Inlining was particularly effective when combined with constant propagation, as it allows constants to propagate across function boundaries. This effectively removed many small arithmetic helper functions entirely.

Reachability Analysis

We transform the IR into basic blocks and prune any blocks that are unreachable from the function entry point.

Abstract Assembly Optimizations

Strength Reductions

Standard strength reduction pass replacing expensive operations (like multiplication by powers of two) with cheaper equivalents (like left shifts).

Conditional Constant Propagation (CCP)

Adapted from the Appel textbook, this algorithm performs constant propagation while simultaneously pruning branches that would not be taken based on constant values. Combined with function inlining, CCP can propagate constants across function boundaries, enabling significant simplifications.

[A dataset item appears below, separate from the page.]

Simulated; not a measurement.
{"material": "amorphous SiO₂/largely crystalline HfO₂ with an oxide layer of 75% V and 25% Zr", "family": "dipole layers between amorphous silica and largely crystalline hafnia", "design": {"dopant": "Zr", "codopant": "V", "share": 75}, "added_cations_1e14_per_cm2": {"V": 5.44, "Zr": 1.81}, "method": "Learned potentials made this structure. NEP89 quenched the two films, and PET-MAD relaxed them, and then, with every mass set to 25 u, melted the middle of the stack at 5000 K, held it at 3200 K for 4.5 ps, cooled it to 1400 K in 9 ps and then to 100 K, and relaxed it. r²SCAN at 500 eV (PAW, Γ point, dipole correction) then relaxed it for up to 12 steps, towards 0.12 eV/Å. Atoms tagged 0 stayed where the potentials put them, and those tagged 2 moved as one body. The undoped stacks' and crystalline oxides' values were calculated beforehand in the DFT code, with the same PAW files. A threshold shift is the vacuum step of a blank, which is the same stack with a layer of HfO₂, less this stack's.", "check_against_measurements": "This method missed its check: for six elements, differences between mean shifts were 0.32 V off, where 0.25 was allowed and predicting no change gives 0.44. That supports a large change's direction, and not its size. The other quantities are unchecked. No measured shift was compared for V. No measured shift was compared for Zr.", "limits": "There is no silicon channel, gate metal or fixed charge, and the layer was put at the interface by hand. The potentials have no explicit long-range electrostatics. PET-MAD's energies favour large dipoles more than r²SCAN's do, so it probably exaggerates differences between layers. The slab's free faces can set its gap. The melt's height is fixed by an assumed volume for each oxide, which the added thickness mostly repeats.", "note": "This is one small glass. Its step scatters from glass to glass by 0.6 to 1.2 V, depending on the layer, so only the mean of many is a prediction. A state's shares are as the DFT code divides it among the atoms, and another division would give other shares.", "zero_of_the_shifts": "The blank only adds HfO₂ to HfO₂, which should shift nothing, yet its vacuum step lies 0.26 ± 0.05 V from that of the stack with no layer, for an unknown cause. So the zero of these shifts is unsure by about that much, and those from the blank were mostly more negative than the measured ones. This layer's mean shift is negative from the blank and positive from the stack with no layer, so the calculation doesn't show which way it moves a threshold.", "threshold_shift_of_all_cells_V": {"mean": -0.141, "standard_error": 0.065, "cells": 125, "mean_from_the_stack_with_no_layer": 0.126}, "r2SCAN": {"vacuum_step_hafnia_less_silica_eV": -1.905, "slab_gap_eV": 2.464, "highest_filled_state_shares": {"Si": 0.0, "O": 0.95, "Hf": 0.04, "Zr": 0.0, "V": 0.01}, "lowest_empty_state_shares": {"Si": 0.02, "O": 0.29, "Hf": 0.0, "Zr": 0.01, "V": 0.68}, "threshold_shift_V": -0.497, "largest_force_left_eV_per_angstrom": 0.097, "dopants": {"V": {"effective_coordination_number": 3.87, "oxygen_bond_angstrom": 1.716, "share_of_its_oxygens_on_Si": 0.22, "share_of_its_oxygens_on_Hf": 0.48}, "Zr": {"effective_coordination_number": 4.9, "oxygen_bond_angstrom": 2.047, "share_of_its_oxygens_on_Si": 0.36, "share_of_its_oxygens_on_Hf": 0.36}}, "Si_O_Si_bridges": 43, "oxygens_on_one_Si": 10, "O_O_bonds": 0}, "structure_from_the_learned_potentials": {"cell_angstrom": [10.5, 10.5, 30.0], "elements": "Si O O O O O Si Si Si O O Si O O O O Si O Si O O Si Si O O O Si O O Si O O Si Si O Si O Si O O Si Si Si O O O O O Si O O O O O O O O O Si O O O Si O Si O Si O O O Si O Hf Hf Hf O O O O O O O O O O O O Hf Hf Hf O O Hf Hf Hf O Hf Hf O Hf Hf O O O O O Hf O O O Hf Hf O Hf O O O Hf O Hf O O O O O O O O Hf O O O O O O Hf Hf Hf O Hf O O O O O O Zr O O O O V O O V O O Zr O O V O O O O O O O V V V", "tags": "111000101110100101011000000101000111100011001001010100101011011010010101222211222112211111121122212121211122111121112212211112222212212122211122111111111111111111111111111", "positions_angstrom": [[9.233, 5.882, 11.455], [8.959, 5.453, 9.947], [4.293, 0.124, 9.984], [1.648, 9.165, 5.739], [3.771, 7.743, 5.361], [7.476, 1.032, 6.002], [3.96, 0.789, 11.453], [8.667, 5.42, 8.415], [0.371, 7.112, 15.051], [2.405, 0.586, 11.84], [6.369, 4.058, 10.696], [5.131, 8.196, 6.148], [0.219, 9.705, 12.672], [7.151, 5.95, 8.296], [3.136, 3.356, 7.305], [5.22, 5.784, 12.389], [9.757, 3.975, 6.393], [6.507, 3.678, 13.232], [4.71, 3.02, 7.277], [2.157, 4.112, 12.515], [1.732, 4.103, 9.685], [0.182, 9.459, 6.355], [2.316, 7.725, 6.058], [6.136, 0.165, 8.024], [9.752, 8.157, 6.018], [8.655, 4.036, 7.582], [6.038, 0.501, 6.465], [1.662, 8.865, 10.672], [9.465, 2.635, 5.588], [1.428, 4.735, 11.196], [4.958, 1.707, 6.339], [1.26, 6.576, 5.638], [10.224, 6.617, 6.203], [2.609, 7.649, 11.139], [1.382, 8.315, 15.461], [5.632, 2.689, 10.326], [9.645, 7.829, 14.228], [5.891, 5.716, 7.307], [1.317, 1.88, 8.606], [0.708, 3.971, 7.11], [5.885, 0.054, 9.592], [2.035, 4.582, 14.11], [0.189, 0.71, 8.765], [9.818, 6.382, 7.774], [8.151, 9.555, 12.71], [0.458, 9.828, 7.931], [9.933, 0.17, 5.639], [6.592, 1.357, 10.314], [9.016, 1.282, 6.356], [4.378, 2.357, 11.329], [6.062, 6.858, 6.132], [0.109, 0.426, 10.35], [9.345, 1.273, 7.976], [4.539, 5.926, 8.198], [3.798, 7.622, 10.04], [2.402, 7.455, 7.668], [9.581, 7.468, 11.661], [9.585, 5.311, 5.465], [1.107, 10.179, 11.406], [8.806, 4.32, 14.652], [4.741, 8.423, 7.719], [3.142, 7.853, 12.645], [9.514, 8.617, 12.826], [5.104, 2.772, 8.821], [6.469, 4.849, 12.112], [5.697, 9.625, 5.642], [1.774, 3.389, 8.175], [1.822, 6.277, 10.976], [5.662, 4.224, 6.707], [3.452, 5.274, 14.49], [3.788, 7.325, 8.475], [6.464, 9.258, 10.445], [4.419, 4.462, 24.199], [7.919, 9.715, 24.217], [6.169, 1.798, 23.102], [7.919, 0.683, 22.825], [6.32, 8.574, 17.684], [1.017, 0.838, 18.233], [6.171, 8.421, 24.586], [4.42, 3.21, 22.614], [7.923, 8.464, 22.632], [8.096, 0.306, 18.869], [4.473, 0.688, 19.34], [6.167, 5.61, 24.632], [6.166, 0.364, 24.638], [5.2, 0.25, 15.381], [0.75, 2.963, 19.706], [0.938, 0.943, 20.203], [4.351, 9.658, 20.651], [1.712, 2.725, 17.04], [2.072, 4.893, 17.298], [4.419, 0.682, 22.817], [4.238, 0.817, 17.287], [1.031, 8.171, 20.36], [4.419, 9.717, 24.214], [0.919, 0.684, 22.818], [0.919, 4.464, 24.204], [8.103, 6.428, 20.254], [4.421, 8.462, 22.63], [4.276, 2.71, 20.127], [7.918, 4.462, 24.202], [2.586, 6.952, 21.026], [2.669, 0.367, 24.635], [9.038, 4.635, 20.662], [6.194, 6.651, 20.984], [3.533, 2.649, 18.062], [2.671, 7.052, 23.111], [9.666, 3.17, 24.577], [9.804, 7.167, 21.078], [0.5, 5.839, 19.246], [4.362, 6.128, 20.112], [7.999, 2.948, 20.386], [9.672, 8.423, 24.588], [8.185, 10.019, 20.805], [7.657, 1.812, 14.824], [2.683, 1.824, 21.041], [7.92, 5.938, 22.819], [9.668, 1.801, 23.106], [9.368, 1.542, 20.964], [9.671, 7.054, 23.112], [2.671, 5.611, 24.632], [4.39, 8.11, 19.487], [3.006, 4.479, 20.403], [6.183, 2.171, 20.97], [2.287, 9.818, 20.632], [2.67, 3.171, 24.57], [0.914, 3.21, 22.62], [9.67, 0.366, 24.639], [2.669, 1.8, 23.1], [7.919, 3.211, 22.617], [9.789, 9.277, 17.43], [9.669, 5.611, 24.632], [0.921, 5.935, 22.818], [8.146, 8.411, 19.482], [0.92, 8.461, 22.63], [6.459, 4.685, 17.88], [0.919, 9.717, 24.213], [6.17, 7.053, 23.11], [6.168, 3.169, 24.571], [0.998, 4.53, 20.705], [4.828, 6.19, 18.063], [7.63, 3.256, 18.534], [4.42, 5.936, 22.813], [2.669, 8.423, 24.584], [5.996, 8.137, 13.012], [1.468, 8.284, 18.465], [4.366, 6.849, 13.827], [2.49, 0.938, 16.285], [10.293, 6.466, 16.441], [5.109, 0.089, 12.441], [6.394, 4.276, 15.937], [0.491, 5.299, 17.557], [6.19, 1.56, 17.238], [5.449, 4.367, 19.668], [6.718, 0.76, 15.855], [10.37, 3.752, 17.311], [0.995, 5.875, 14.204], [1.497, 9.571, 17.03], [7.763, 6.009, 18.383], [7.706, 9.922, 16.224], [8.233, 9.408, 17.928], [3.647, 9.336, 17.324], [10.241, 9.768, 20.513], [10.397, 4.804, 11.762], [7.851, 5.668, 12.246], [4.832, 7.523, 15.755], [6.267, 9.902, 21.078], [1.721, 3.365, 15.126], [4.845, 7.926, 17.42], [6.458, 9.452, 12.21], [7.416, 3.578, 14.718]]}, "structure_after_r2SCAN": {"cell_angstrom": [10.5, 10.5, 30.0], "elements": "Si O O O O O Si Si Si O O Si O O O O Si O Si O O Si Si O O O Si O O Si O O Si Si O Si O Si O O Si Si Si O O O O O Si O O O O O O O O O Si O O O Si O Si O Si O O O Si O Hf Hf Hf O O O O O O O O O O O O Hf Hf Hf O O Hf Hf Hf O Hf Hf O Hf Hf O O O O O Hf O O O Hf Hf O Hf O O O Hf O Hf O O O O O O O O Hf O O O O O O Hf Hf Hf O Hf O O O O O O Zr O O O O V O O V O O Zr O O V O O O O O O O V V V", "tags": "111000101110100101011000000101000111100011001001010100101011011010010101222211222112211111121122212121211122111121112212211112222212212122211122111111111111111111111111111", "positions_angstrom": [[9.262, 5.821, 11.453], [8.968, 5.431, 9.943], [4.308, 0.071, 9.976], [1.648, 9.165, 5.739], [3.771, 7.743, 5.361], [7.476, 1.032, 6.002], [3.986, 0.722, 11.452], [8.667, 5.42, 8.415], [0.443, 6.917, 15.019], [2.432, 0.51, 11.85], [6.422, 3.995, 10.677], [5.131, 8.196, 6.148], [0.212, 9.655, 12.673], [7.151, 5.95, 8.296], [3.136, 3.356, 7.305], [5.266, 5.585, 12.461], [9.757, 3.975, 6.393], [6.686, 3.48, 13.174], [4.71, 3.02, 7.277], [2.179, 3.976, 12.466], [1.754, 4.095, 9.669], [0.182, 9.459, 6.355], [2.316, 7.725, 6.058], [6.136, 0.165, 8.024], [9.752, 8.157, 6.018], [8.655, 4.036, 7.582], [6.038, 0.501, 6.465], [1.668, 8.795, 10.712], [9.465, 2.635, 5.588], [1.45, 4.672, 11.188], [4.958, 1.707, 6.339], [1.26, 6.576, 5.638], [10.224, 6.617, 6.203], [2.633, 7.586, 11.164], [1.513, 8.07, 15.423], [5.65, 2.643, 10.312], [9.734, 7.702, 14.231], [5.891, 5.716, 7.307], [1.317, 1.88, 8.606], [0.708, 3.971, 7.11], [5.901, 0.014, 9.585], [2.078, 4.402, 14.066], [0.189, 0.71, 8.765], [9.818, 6.382, 7.774], [8.15, 9.418, 12.767], [0.458, 9.828, 7.931], [9.933, 0.17, 5.639], [6.609, 1.315, 10.3], [9.016, 1.282, 6.356], [4.415, 2.289, 11.336], [6.062, 6.858, 6.132], [0.143, 0.388, 10.349], [9.345, 1.273, 7.976], [4.539, 5.926, 8.198], [3.803, 7.59, 10.046], [2.402, 7.455, 7.668], [9.616, 7.402, 11.669], [9.585, 5.311, 5.465], [1.117, 10.125, 11.413], [8.999, 4.148, 14.528], [4.741, 8.423, 7.719], [3.182, 7.751, 12.668], [9.548, 8.526, 12.85], [5.104, 2.772, 8.821], [6.547, 4.715, 12.123], [5.697, 9.625, 5.642], [1.774, 3.389, 8.175], [1.852, 6.213, 11.016], [5.662, 4.224, 6.707], [3.474, 5.114, 14.479], [3.788, 7.325, 8.475], [6.508, 9.215, 10.413], [4.569, 4.194, 24.133], [8.069, 9.446, 24.151], [6.318, 1.53, 23.036], [8.069, 0.414, 22.759], [6.474, 8.336, 17.648], [1.169, 0.587, 18.193], [6.32, 8.152, 24.521], [4.57, 2.941, 22.548], [8.072, 8.196, 22.566], [8.226, 0.056, 18.814], [4.622, 0.441, 19.252], [6.316, 5.341, 24.566], [6.315, 0.095, 24.572], [5.346, 0.06, 15.306], [0.896, 2.719, 19.685], [1.081, 0.692, 20.156], [4.494, 9.433, 20.588], [1.84, 2.487, 16.957], [2.185, 4.658, 17.218], [4.569, 0.414, 22.751], [4.371, 0.582, 17.195], [1.174, 7.925, 20.303], [4.568, 9.448, 24.148], [1.068, 0.415, 22.752], [1.068, 4.195, 24.139], [8.252, 6.187, 20.196], [4.571, 8.193, 22.565], [4.422, 2.455, 20.046], [8.067, 4.194, 24.137], [2.715, 6.676, 20.96], [2.819, 0.098, 24.569], [9.149, 4.382, 20.596], [6.339, 6.379, 20.919], [3.659, 2.409, 17.972], [2.82, 6.784, 23.046], [9.815, 2.902, 24.512], [9.969, 6.894, 21.014], [0.632, 5.566, 19.179], [4.508, 5.875, 20.057], [8.149, 2.691, 20.315], [9.822, 8.154, 24.522], [8.321, 9.77, 20.741], [7.862, 1.637, 14.836], [2.85, 1.558, 20.974], [8.069, 5.669, 22.753], [9.818, 1.532, 23.04], [9.514, 1.288, 20.901], [9.82, 6.785, 23.047], [2.82, 5.342, 24.566], [4.52, 7.868, 19.437], [3.156, 4.221, 20.345], [6.332, 1.912, 20.899], [2.429, 9.563, 20.592], [2.82, 2.902, 24.504], [1.064, 2.942, 22.555], [9.82, 0.097, 24.573], [2.819, 1.531, 23.035], [8.068, 2.942, 22.551], [9.929, 9.026, 17.378], [9.818, 5.342, 24.567], [1.07, 5.667, 22.752], [8.297, 8.159, 19.435], [1.069, 8.192, 22.565], [6.618, 4.448, 17.817], [1.069, 9.449, 24.147], [6.319, 6.784, 23.045], [6.318, 2.9, 24.506], [1.158, 4.296, 20.659], [4.978, 5.96, 18.01], [7.781, 3.023, 18.464], [4.57, 5.667, 22.748], [2.819, 8.155, 24.519], [5.976, 7.994, 12.889], [1.619, 8.023, 18.405], [4.39, 6.697, 13.834], [2.61, 0.699, 16.206], [10.387, 6.241, 16.407], [5.139, -0.013, 12.417], [6.614, 4.114, 15.863], [0.601, 5.049, 17.496], [6.32, 1.337, 17.192], [5.576, 4.111, 19.584], [6.866, 0.57, 15.801], [10.5, 3.487, 17.27], [1.023, 5.678, 14.153], [1.632, 9.328, 16.992], [7.914, 5.76, 18.331], [7.845, 9.73, 16.192], [8.366, 9.155, 17.868], [3.791, 9.111, 17.279], [10.38, 9.512, 20.45], [10.416, 4.728, 11.736], [7.887, 5.601, 12.257], [4.957, 7.312, 15.731], [6.408, 9.637, 21.043], [1.801, 3.146, 15.051], [4.986, 7.696, 17.402], [6.477, 9.342, 12.182], [7.617, 3.393, 14.645]]}, "run_times": ["melt and quench of 2 cells with the learned potential PET-MAD, 64 runs (171 atoms): 2,370 to 6,006 s each on 4 vCPUs (AMD EPYC, Intel Xeon).", "r²SCAN relaxation, 128 runs (171 atoms): 114 to 1,258 s each on 16 vCPUs (AMD EPYC, Intel Xeon).", "HSE06 single point, 3 runs (171 atoms): 1,173 to 1,382 s each on 16 vCPUs (Intel Xeon)."]}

Aggressive Dead Code Elimination (ADCE)

Adapted from the Cooper textbook, this removes branches and instructions within the control flow graph that are not necessary for effectful operations such as returns, memory accesses, or function calls.

Loop Invariant Hoisting

Using a Loop-nest tree construction, we identify instructions within loops that can be hoisted to loop preheaders. The algorithm works recursively from the deepest nested loops outward, using hoisted invariants from inner loops when computing invariants for parent loops.

Register Coalescing

Using a union-find data structure, we coalesce moves between temps that are not live at the same time. This is a fast single-pass optimization that runs at all optimization levels.

x86 Optimizations

We eliminate self-move operations (moves of the form %rax <- %rax). This optimization became especially valuable after register coalescing, since coalesced temps are assigned the same register, making their original move instructions redundant.

Backend

  • Instruction selection for x86_64
  • Register allocation via chordal graph coloring
  • Peephole optimizations (redundant moves, unnecessary lea and jmp removal)

LLVM Backend

The compiler also supports emitting LLVM IR, which can then be compiled via llc to target multiple architectures including ARM.

Safety Checks

To match C0's dynamic semantics in safe mode, we inject control flow checks for:

  • Division/modulus by zero
  • Division of INT_MIN by -1
  • Shift amounts outside the range [0, 32)

These checks raise SIGFPE when an illegal operation is attempted.

SSA Adaptations

LLVM IR requires phi nodes to contain values for every incoming edge to a basic block. We adapted our SSA representation by adding dummy values (0 for integers, null for pointers) on edges where a temp has not yet been defined.

Performance

When targeting ARM via LLVM on Apple Silicon, native ARM code showed significant speedups over x86-64 code running through Rosetta translation.